In order to bring you the Food knowledge and History section of this blog, I have had to become part food anthropologist, part researcher, and part historian. Not to mention a bit of a botanist to keep track of all the genus of plant life I am reading about.
It boils down to this: the world is only so big, there’s only so many plant foods humans can consume without being poisoned. However, at least in America, our palates were watered down, and left bland, until the Food Revolution of the late 1980’s through the mid-1990’s. Food was brought back to life by the discovery that cinnamon, nutmeg, cloves and allspice weren’t just for desserts. We found out there’s more grain than just wheat, and there is more fruit out there besides bananas and oranges.
I grew up on a typical bland American diet, devoid of flavoring except for the dried herbs in my mom’s cupboard. My dad, who got to travel once a year with the Air Force would bring back discovered foods from other places; coconuts, papaya, starfruit. And he would tell us about them, and show me how to eat them, or cook with them. I always got excited when he came home from these trips, it meant new foods.

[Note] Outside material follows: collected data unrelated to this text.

Predictions of a model fitted to DFT for possibly hypothetical materials

crystal	functional	interface energy [J/m²]
Ti3Pd5/silicon(110) Schottky junction	ML-r2SCAN	-0.09
Ti5Sn3/gallium nitride (0001) Schottky junction	ML-r2SCAN	-0.17
niobium monoxide/InAlAs2(110) Schottky junction	ML-r2SCAN	-0.49
cobalt distannide/InAlAs2(110) Schottky junction	ML-r2SCAN	0.69
PtBi on ZnSe(001)	ML-r2SCAN	0.69
calcium digermanide/gallium antimonide (110) Schottky junction	ML-r2SCAN	-0.09
Ti3Sb/germanium(111) Schottky junction	ML-r2SCAN	-0.01
Hf5Si3/InAlAs2(001) Schottky junction	ML-r2SCAN	0.33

MgBe₈P₆ (No. 166) by ML-r2SCAN -> ratio of bulk to shear moduli (K/G) 1.40
Nb₅Cr₄Te₄Rh₁₈ (No. 6) by ML-r2SCAN -> ratio of bulk to shear moduli (K/G) 2.17
Fr2CoTeS (Ibam) by ML-r2SCAN+rVV10 -> ratio of bulk to shear moduli (K/G) 2.67
TaIr6Cu (P4/mmm) by ML-r2SCAN -> ratio of bulk to shear moduli (K/G) 2.06
Ru2CuAl3 (R32) by ML-r2SCAN -> ratio of bulk to shear moduli (K/G) 1.85
Y₆P₅F (No. 12) by ML-r2SCAN+rVV10 -> ratio of bulk to shear moduli (K/G) 1.48
sodium niobate (No. 148) by ML-r2SCAN -> ratio of bulk to shear moduli (K/G) 2.03
C₇H₉NO₃ (No. 19) by ML-r2SCAN+rVV10 -> ratio of bulk to shear moduli (K/G) 2.23
Al4In3Si6SnSe2 (P-6m2) by ML-r2SCAN+rVV10 -> ratio of bulk to shear moduli (K/G) 2.16
CaMg₂Pd₂Si₂ (No. 166) by ML-r2SCAN -> ratio of bulk to shear moduli (K/G) 1.85
Y5Mg3NbCoRu2 (Fmm2) by ML-r2SCAN -> ratio of bulk to shear moduli (K/G) 2.33
Pd₃Mg₂Au₄ (No. 12) by ML-r2SCAN -> ratio of bulk to shear moduli (K/G) 3.37
Cd₂AgLaSe₄ (No. 10) by ML-r2SCAN -> ratio of bulk to shear moduli (K/G) 2.88
Ba₂Ir₃O₁₀ (No. 12) by ML-r2SCAN -> ratio of bulk to shear moduli (K/G) 2.03
AgSn₂AlSe₄ (No. 8) by ML-r2SCAN+rVV10 -> ratio of bulk to shear moduli (K/G) 2.86
Y₃MgIr₃B₂ (No. 38) by ML-r2SCAN -> ratio of bulk to shear moduli (K/G) 2.24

A fitted model's guesses (not simulated directly)

[ML-r2SCAN meta-GGA] crystalline Hf3MoN4 on amorphous HfO2 (remark: a learned potential made the glass): unrelaxed work of separation = 2.4 J/m²
[ML-r2SCAN meta-GGA] FeH₆KY (F4̄3m, no. 216): estimated band gap = 2.0 eV
[ML-r2SCAN with hybrid band edges] a-Si₀.₉Al₀.₁O₀.₄₃N₁.₀₁/gallium nitride heterojunction (remark: a learned potential made the glass; this method failed a lab check): electron barrier = 2.6 eV
[ML-r2SCAN meta-GGA] largely disordered Ni₃Sr/a-ZrO₂ interface (remark: a learned potential made the glass; this method failed a lab check): effective work function = 3.6 eV
[ML-r2SCAN+rVV10] non-crystalline Ga₂₃Si₇₇ (remark: a learned potential made the glass): formation energy = 0.2 eV/atom
[ML-r2SCAN+rVV10] HfTi2N2 (Immm): formation energy = -1.7 eV/atom
[ML-HSE06 + spin-orbit coupling] Al₀.₂₅Ga₀.₇₅N/In₀.₀₆₂₅Al₀.₉₃₇₅N interface on a (0001) ZnO substrate (remark: this method failed a lab check): electron barrier from the first layer into the second = 0.7 eV
[ML-r2SCAN+rVV10] monolayer BiOCl on Ru(10-11): unrelaxed work of separation = 0.6 J/m²
[ML-r2SCAN meta-GGA] Zr2Zn3Rh (C2), (20-1) surface: surface energy = 1.7 J/m2
[ML-r2SCAN+rVV10] In2Ga3CuSbTe5 (R3m), at 300 K: isotopically pure lattice thermal conductivity = 5 W/(m K)
[ML-HSE06 hybrid DFT] KScO2 (R-3m): electronic permittivity = 3.4
[ML-r2SCAN+rVV10] C₁₆H₁₇ClO₄ (P1̄, no. 2): formation energy = -0.2 eV/atom
[ML-r2SCAN meta-GGA] AgInN₂Ti₄ (P6̄m2, no. 187): plasma frequency = 2.9 eV
[ML-r2SCAN meta-GGA] BBa₉MoO₂₇Sm₃W₃ (P4/nmm, no. 129): static dielectric constant = 34
[ML-r2SCAN+rVV10] LaCu₂(101̄1) grown on hafnium dihydride (101) (remark: this method failed a lab check): work of separation = 2.1 J/m²
[ML-r2SCAN+rVV10] zirconium disilicide (010) grown on α-W(100), lattice match 3 (remark: this method failed a lab check): work of separation = 5.3 J/m²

Machine-learning estimates for materials that may not exist (not calculations).

We ran ML-r2SCAN and r2SCAN+rVV10 on YPTe2 (space group P3m1, #156) and found that its electronic dielectric constant is 11.6. When the (023) surface of Au4InBi (space group Cmcm) is calculated with ML-r2SCAN meta-GGA, the workfunction is 4.42 eV. We ran ML-r2SCAN meta-GGA on SrHo2PdO5 (space group P4/mbm, #127) (temp. 300 K) and found that its isotopically pure lattice thermal conductivity is 2.69 W/(m K). We ran an ML model of a learned potential on melt-quenched amorphous La–Si–Ti–O (17.8 at.% La, 14.2 at.% Si, 4.4 at.% Ti and 63.7 at.% O) and found that its mass density is 4.68 g/cc. We ran ML-r2SCAN meta-GGA on SrLaAuH6 (space group P63/m) and found that its estimated band gap is 1.63 eV. We ran ML-r2SCAN meta-GGA on a-FeTaSiB (atomic ratio Fe:Ta:Si:B = 56:12:14:18) (remark: a learned potential made the glass) and found that its mass density is 8.59 g/cc. When NpTi2SbO9 (space group Imma, #74) is calculated with ML-r2SCAN meta-GGA, the E_f is -2.79 eV per atom. When SrSbF7 (space group Imma, #74) is calculated with ML-HSE06 hybrid DFT, the electronic dielectric constant is 1.98.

Crystal; Symmetry; Functional; Work function [eV]
Nb3Si(110) surface; P4_2/n; ML-r²SCAN+rVV10; 3.7
NdPt4In(100) surface; F-43m; ML-DFT (r2SCAN); 3.4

Estimates, from a fitted model

Columns: ML-estimated forbidden gap [eV]; ML-estimated volume per atom [Å³ per atom]; ML-estimated Debye temperature [K]; ML-estimated highest phonon frequency [cm⁻¹]; ML-estimated nanoindentation hardness [GPa]
Fe4Pb2O9Cl2 is 1.94, 14.5, 292, 780, 3.5
Rb2Na0.03VAg0.97Se4 is 1.40, 31, 147, 350, 1.1
Ni0.32Zn0.68Fe2O4 is 1.94, 10.5, 535, 680, 9
Ga3Mg2PrO8 is 4.58, 11.9, 489, 750, 9
PrSbS2O is 1.39, 21, 250, 490, 2.1
InHg4As3.17Br2.83 is 1.66, 28, 135, 250, 1.2
Cs2AgBi(ICl2)2 is 2.42, 35, 141, 240, 0.78
Pr2O2CN1.8I0.2 is 3.75, 16.3, 298, 1900, 5.0
LiGa0.3In0.7Te2 is 1.77, 31, 181, 350, 1.5
TlSbAs2S6 is 1.89, 25, 179, 410, 0.74
In1.5Bi0.53S2.47 is 1.42, 24, 216, 330, 1.8
Ba2GdAlTe5 is 1.52, 35, 171, 290, 1.8
K3Er2Cl9 is 6.30, 29, 190, 290, 0.60
CuTmBaSe3 is 1.99, 25, 222, 200, 2.3
cubic PbS0.92Sn0.08 (Fm-3m) is 0.47, 26, 187, 100, 0.73
Bi2SeO6 is 3.03, 14.0, 284, 860, 3.2
Sr1.98Ba0.02SiTe2S2 is 2.14, 29, 210, 500, 2.2
Si0.95B0.05 is 0.92, 19.3, 597, 650, 10
Na2Li6Ge6Pb3S19 is 2.39, 22, 252, 470, 2.0
P21/c As0.2P0.8PbSe3 is 1.62, 26, 163, 460, 1.1
Fe2S4O11 is 3.23, 13.9, 334, 1200, 3.3
Eu0.5Gd0.5Cu3Fe4O12 is 0.32, 9.9, 548, 630, 10
tetragonal MgBaSeF (P4/nmm) is 2.93, 23, 272, 320, 2.7
Mg3As2S7 is 2.46, 22, 309, 430, 1.8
Estimates, from a fitted model

The ML-estimated second-order elastic constant C44 of Bi0.7Sb0.3 is 17.5 gigapascals at ambient temperature.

LaScBaON glass (35.3 at.% La, 8.3 at.% Sc, 2.3 at.% Ba, 27.1 at.% O and 27.1 at.% N) by ML-r²SCAN with HSE06's shift (remark: a learned potential made the glass; this method failed a lab check) -> predicted E<sub>Tauc</sub> 2.66 eV
Se-In-Ge glass (14 at.% In and 14 at.% Ge, balance Se) by ML-r²SCAN with HSE06's shift (remark: a learned potential made the glass; this method failed a lab check) -> predicted E<sub>Tauc</sub> 1.50 eV
SiAlON glass (19.1 at.% Si, 18.3 at.% Al, 56.3 at.% O and 6.3 at.% N) by ML-r²SCAN with HSE06's shift (remark: a learned potential made the glass; this method failed a lab check) -> predicted E<sub>Tauc</sub> 5.94 eV
Lu-doped La<sub>2</sub>O<sub>3</sub> glass (3 cation % Lu) by ML-r²SCAN with HSE06's shift (remark: a learned potential made the glass; this method failed a lab check) -> predicted E<sub>Tauc</sub> 4.83 eV
amorphous Si86Sr9N5 oxide by ML-r²SCAN with HSE06's shift (remark: a learned potential made the glass; this method failed a lab check) -> predicted E<sub>Tauc</sub> 6.78 eV
amorphous Nb76Ta8Ga8Ti8 oxide by ML-r²SCAN with HSE06's shift (remark: a learned potential made the glass; this method failed a lab check) -> predicted E<sub>Tauc</sub> 4.18 eV
zirconium scandium silicon oxide glass (Zr<sub>0.41</sub>Sc<sub>0.32</sub>Si<sub>0.27</sub>O<sub>1.84</sub>) by ML-r²SCAN with HSE06's shift (remark: a learned potential made the glass; this method failed a lab check) -> predicted E<sub>Tauc</sub> 5.44 eV
Se-Ta-Sb-Te glass (25 at.% Ta, 22 at.% Sb and 4 at.% Te, balance Se) by ML-r²SCAN with HSE06's shift (remark: a learned potential made the glass; this method failed a lab check) -> predicted E<sub>Tauc</sub> 1.50 eV
AlSiON glass (19.9 at.% Al, 19.9 at.% Si, 40.9 at.% O and 19.2 at.% N) by ML-r²SCAN with HSE06's shift (remark: a learned potential made the glass; this method failed a lab check) -> predicted E<sub>Tauc</sub> 5.33 eV
S-Ge-Sb glass (34 at.% Ge and 24 at.% Sb, balance S) by ML-r²SCAN with HSE06's shift (remark: a learned potential made the glass; this method failed a lab check) -> predicted E<sub>Tauc</sub> 0.69 eV
Se-Te-Ca glass (16 at.% Te and 14 at.% Ca, balance Se) by ML-r²SCAN with HSE06's shift (remark: a learned potential made the glass; this method failed a lab check) -> predicted E<sub>Tauc</sub> 1.23 eV
Si-Se-S-Sb glass (30 at.% Se, 13 at.% S and 5 at.% Sb, balance Si) by ML-r²SCAN with HSE06's shift (remark: a learned potential made the glass; this method failed a lab check) -> predicted E<sub>Tauc</sub> 1.69 eV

Machine-learning estimates for possibly hypothetical materials:

formula	symmetry	method	largest ωLO among the polar modes [cm^-1]
VAgHgRhF12	P-1, No. 2	ML-r2SCAN and HSE06	736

Crystal	Space group	Method	Optical reflectivity R at 450 nm [%]
tetragonal Rh3Ge5	P4/mmm	ML-DFT (r2SCAN)	50.0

{"compound": "Al₃AsTe₃", "space_group": "Cm", "method": "ML-DFT (r2SCAN)", "r²SCAN energy gap without spin-orbit interaction [eV]": 0.89}
{"compound": "Sn₃B₄O₉", "space_group": "P2₁/c", "method": "ML-DFT (r2SCAN)", "r²SCAN energy gap without spin-orbit interaction [eV]": 3.11}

# Properties predicted by machine learning for real and hypothetical materials

We ran ML-r2SCAN on a-Sc-Si-O-N (cation ratio Sc:Si = 53:47, N/(N+O) = 0.1) (remark: a learned potential made the glass) and found that its formation energy is -3.10 eV atom⁻¹.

Approximate values from a learned model (not simulated directly):

Ca1 O7 P2 Pd1 (Imma), Pd antisite on the Ca site, at the allowed chemical potentials that minimize its formation energy; ML-r2SCAN with HSE06 band edges (remark: further charges may be stable); defect formation energy at mid-gap 0.50 eV
Co2 Hg1 Se4 (Fd-3m), Co antisite on the Hg site, at the allowed chemical potentials that minimize its formation energy; ML-r2SCAN with HSE06 band edges (remark: further charges may be stable); defect formation energy at mid-gap 0.28 eV
zirconia (ZrO₂) (Pca2₁), Zr-site Sn, at the allowed chemical potentials that minimize its formation energy; ML-r2SCAN with HSE06 band edges (remark: further charges may be stable); defect formation energy at mid-gap 0.68 eV
manganese molybdate (MnMoO₄) (P2/c), interstitial O, at the allowed chemical potentials that minimize its formation energy; ML-r2SCAN with HSE06 band edges (remark: further charges may be stable); defect formation energy at mid-gap 2.87 eV
SrZr(PO4)2 (P-1), V on Sr's site, in the growth that favours it most; ML-r2SCAN with HSE06 band edges (remark: further charges may be stable); defect formation energy at mid-gap 1.55 eV
Cu2 Mo1 Se4 (P-42m), Se-site F, at the allowed chemical potentials that minimize its formation energy; ML-r2SCAN+rVV10 with HSE06 band edges (remark: further charges may be stable); defect formation energy at mid-gap 1.68 eV
As4 Cd1 Ga4 S1 (R3m), S-site N, at the allowed chemical potentials that minimize its formation energy; ML-r2SCAN with HSE06 band edges (remark: further charges may be stable); defect formation energy at mid-gap 1.33 eV
tin(IV) selenite (Sn(SeO₃)₂) (P2₁/c), Sn-site vanadium, at the allowed chemical potentials that minimize its formation energy; ML-r2SCAN with HSE06 band edges (remark: further charges may be stable); defect formation energy at mid-gap 0.49 eV
Ge2 O1 S2 Se3 Te2 (P222₁), O antisite on the Se site, at the allowed chemical potentials that minimize its formation energy; ML-r2SCAN+rVV10 with HSE06 band edges (remark: further charges may be stable); defect formation energy at mid-gap 0.72 eV
Zn₂P₄O₁₂·8H₂O (P-1), P-site Te; an ML model of the study of a defect (r2SCAN, against HSE06's band edges) (remark: further charges may be stable); E_f(defect) at EF = (EV + EC)/2 for the most favorable chemical potentials 2.13 eV
S12 Sc2 W3 (Pbcn), Sc antisite on the W site, at the allowed chemical potentials that minimize its formation energy; ML-r2SCAN with HSE06 band edges (remark: further charges may be stable); defect formation energy at mid-gap 3.01 eV
N11 Nd3 Si6 (P4bm), Si-site Sb; an ML model of the study of a defect (r2SCAN, against HSE06's band edges, with one trapped carrier's self-interaction removed) (remark: further charges may be stable); E_f(defect) at EF = (EV + EC)/2 for the most favorable chemical potentials 2.84 eV
WSe2 (P63/mmc), Re on W's site; an ML model of the study of a defect (r2SCAN+rVV10, against HSE06's band edges) (remark: further charges may be stable); E_f(defect) at EF = (EV + EC)/2 for the most favorable chemical potentials 0.75 eV
Al1 Mg1 Se4 Y1 (Imma), vacant Y site, at the allowed chemical potentials that minimize its formation energy; ML-r2SCAN+rVV10 with HSE06 band edges (remark: further charges may be stable); defect formation energy at mid-gap 2.66 eV
calcium zirconate (CaZrO₃) (Pnma), O-site Ir, at the allowed chemical potentials that minimize its formation energy; ML-r2SCAN with HSE06 band edges (remark: further charges may be stable); defect formation energy at mid-gap 3.41 eV
Bi4Sb2O11 (P-1), O vacancy, in the growth that favours it most; ML-r2SCAN with HSE06 band edges (remark: further charges may be stable); defect formation energy at mid-gap 0.71 eV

The pursuit of understanding food, and where it came from stems from an underlying need to know. I spent years finding out about television. Why we make it, why we watch it. Now I am spending time learning about food, where it comes from, why we eat what we eat. I find myself traveling all over the internet just to bring you bits of information about different food, and different food products. And I’m reading books like Food Plants of the World: An Illustrated Guide just to find out more about the food we eat, or the food we ignore.
What is the role of food in other cuisines, countries? How did it get there. Why do we like some food, and not others? I’m reading books that attempt to discover the answers to some of these questions. And the knowledge I gain will be transferred here to this blog so that we can discover together what breadfruit or baobab is.
It is a time-consuming chore that I love to indulge in. Sleuthing around, looking for books or information that can be useful. Because, you know there are thousands of books out there about food. Cookbooks, food knowledge books, memoirs, and novels with food at the center. Which ones should you read, which ones actually bring the information together to inform and teach you about food and cooking? Hopefully the recommendations I find and make will help you make a better decision about what to cook, and what to eat.